Vrame

Efficiently parse and validate all columns in pandas DataFrame.


Keywords
pandas, pd, dataframe, df, validation, validate, parsing, parse, pydantic, effcient, effciently
License
MIT
Install
pip install Vrame==1.0.2

Documentation

Vrame

Vrame is a Python library designed to efficiently parse and validate all columns in pandas DataFrame.

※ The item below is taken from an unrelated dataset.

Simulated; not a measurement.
{"formula": "TaRu5", "space_group": "P-62m", "property": "relaxed structure and formation energy", "method": {"name": "r²SCAN", "program": "dft", "known_error": "On alloys and other crystals with few anions or none in our tests, it missed measured formation enthalpies by 0.05 eV per atom and volumes by 1.5% on average. Its competing phases and elements may have used any of our builds. Put on one zero, their energies agreed within 0.13 meV per atom in nine of ten, but about one magnetic run in fifty ended in another state."}, "notes": ["A learned potential took the relaxation's first steps, and DFT finished it. No distortion of lower symmetry was looked for, except any that an order of spins or orbitals brings, so the crystal may be unstable against one.", "The values with spin–orbit coupling rest on a further run, with no atom moved. All the others leave it out.", "The hull is built from a list of measured and predicted phases of these elements, in the same method. Most of those were relaxed by a learned potential and then loosely by DFT, which in a few left the potential's cell as it was.", "In our tests the cohesive energies of 22 transition metals missed by 0.4 eV per atom on average, and a compound carries its elements' errors in proportion.", "The states at the Fermi level are averaged over about 0.1 eV.", "A label such as Ru1 counts that element's sites, in the structure's order.", "The formation energy is relative to bcc Ta and hcp Ru.", "Our list of phases has no other structure of this formula, so none was compared."], "structure": {"cell": {"a": 4.756, "c": 4.347}, "sites": [["Ta", "1a", 0, 0, 0], ["Ru", "2c", "1/3", "2/3", 0], ["Ru", "3g", 0.3466, 0, 0.5]], "relaxed_in": "r²SCAN", "before_relaxation": {"source": "a calculated one from the Alexandria database", "space_group": "P-62m", "cell": {"a": 4.794, "c": 4.389}, "sites": [["Ta", "1a", 0, 0, 0], ["Ru", "2c", "1/3", "2/3", 0], ["Ru", "3g", 0.3451, 0, 0.5]]}}, "values": {"formation_energy_eV_per_atom": -0.104, "energy_above_hull_meV_per_atom": 75, "cohesive_energy_eV_per_atom": 6.68, "band_gap_eV": 0.0, "states_at_fermi_level_per_eV_per_atom": 1.07, "unenhanced_sommerfeld_coefficient_mJ_per_K2_per_mol_of_atoms": 2.52, "density_g_per_cm3": 13.38, "volume_Å3_per_atom": 14.19, "magnetic_order": "none", "formation_energy_with_spin_orbit_eV_per_atom": -0.108, "band_gap_with_spin_orbit_eV": 0.0, "states_at_fermi_level_with_spin_orbit_per_eV_per_atom": 1.09, "dimensions_of_bonding": 3, "is_polar": false, "nearest_neighbours_Å": {"Ru–Ru": 2.67, "Ta–Ru": 2.73}, "neighbours": {"Ta": "12 Ru (6 at 2.73 and 6 at 2.75 Å) [anticuboctahedron]", "Ru1": "9 Ru (6 at 2.67 and 3 at 2.75 Å) and 3 Ta at 2.75 Å [anticuboctahedron]", "Ru2": "10 Ru (4 at 2.67, 4 at 2.69 and 2 at 2.86 Å) and 2 Ta at 2.73 Å [anticuboctahedron]"}, "lowest_mixture_of_other_formulas": [{"formula": "Ru", "share_of_atoms": 0.556}, {"formula": "Ta3Ru5", "space_group": "Pbam", "share_of_atoms": 0.444, "formation_energy_eV_per_atom": -0.401, "structure_is_by_analogy": true}], "energy_above_that_mixture_meV_per_atom": 75}, "notes_on_the_results": {"notes": ["The relaxed crystal is itself among the listed phases, one from Alexandria.", "No lower state came from starting with parallel or opposed spins."]}, "run_times": {"relaxation_and_ground_state": ["The learned potential PET-MAD, first guess at the structure, which DFT may not use (6 atoms): 13 s on 4 vCPUs (AMD EPYC).", "r²SCAN single point, 17 runs: from 6 s (6 atoms, 8×8×8 k-mesh, light settings) to 52 s (6 atoms, 8×8×8 k-mesh, spin-polarised, light settings) on 4 vCPUs, summing to 4.8 min.", "r²SCAN relaxation (6 atoms, 576 k-points, 7 steps): 17 s on 4 vCPUs (Intel Xeon 6975P-C).", "r²SCAN relaxation (6 atoms, 1,452 k-points, 4 steps): 6 s on 16 vCPUs (AMD EPYC).", "r²SCAN single point with band energies (6 atoms, 576 k-points, bands at 210 k-points): 22 s on 4 vCPUs (Intel Xeon Platinum 8488C).", "r²SCAN single point with density of states (6 atoms, 252 k-points, 2,016-point k-mesh for the density of states): 10 s on 4 vCPUs (Intel Xeon 6975P-C).", "r²SCAN+SOC single point with density of states (6 atoms, 252 k-points, 2,016-point k-mesh for the density of states): 10 s on 16 vCPUs (AMD EPYC).", "Together these used 27 vCPU-minutes."]}}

It leverages the vectorized operations of pandas to significantly speed up the validation process, making it a powerful tool for data validation in data science and machine learning projects.

Features

  • Vectorized Validation: Utilizes pandas' vectorized operations for fast and efficient data validation.
  • Similar Syntax to Pydantic: Offers a familiar API for those who have used Pydantic, making it easy to adopt.
  • Custom Validators: Allows for the definition of custom validation rules to meet specific data requirements.

Installation

To install Vrame, use pip:

pip install vrame

Usage

First, define a schema for your DataFrame using Vrame's syntax, which is similar to Pydantic's:

import pandas as pd
import numpy as np
from vrame.basemodel import BaseModel
from vrame.column_types import (
    Integer,
    Float,
    Boolean,
    Datetime,
    String,
    List,
    Tuple,
    Dictionary,
    Set,
    Object
)


class Model(BaseModel):
    integer = Integer(lower=-1, upper=6, nullable=True)
    float = Float(lower=-1.0, upper=6.0, nullable=True)
    bool = Boolean(nullable=True)
    datetime = Datetime(lower="2024-03-20", upper="2024-03-21", nullable=True)
    list = List(nullable=True, min_items=1, max_items=3)
    tuple = Tuple(nullable=True, min_items=1, max_items=3)
    dictionary = Dictionary(nullable=True, min_items=1, max_items=3)
    set = Set(nullable=True, min_items=1, max_items=3)
    string = String(min_length=0, max_length=5, nullable=True)
    object = Object(nullable=True)


if __name__ == "__main__":
    df = pd.DataFrame(
        {
            'integer': [1, "2", 3, 4, np.nan],
            'float': [1.0, "2.0", 3, "4", "5"],
            'bool': [True, "False", "True", False, False],
            'datetime': [
                "2024-03-20",
                "2024-03-21",
                "2024-03-21",
                "2024-03-21",
                "2024-03-21"
            ],
            'list': [[1, 2], "[3, 4]", [5, 6], [7, 8], [9, 10]],
            'tuple': [(1, 2), "(3, 4)", (5, 6), (7, 8), (9, 10)],
            'dictionary': [
                {'a': 1, 'b': 2.1},
                "{'e': 3, 'f': 4.0}",
                {'a': 1, 'b': 2.1},
                {'a': 1, 'b': 2.1},
                {'a': 1, 'b': 2.1}
            ],
            'set': [{1, 2}, "{1, 2}", {1, 2}, {1, 2}, {1, 2}],
            'string': ["str1", "str2", "", "12345", "I"],
            'object': [1, 2.0, False, np.nan, None]
        }
    )

    m = Model(df)
    df = m.parse_and_validate()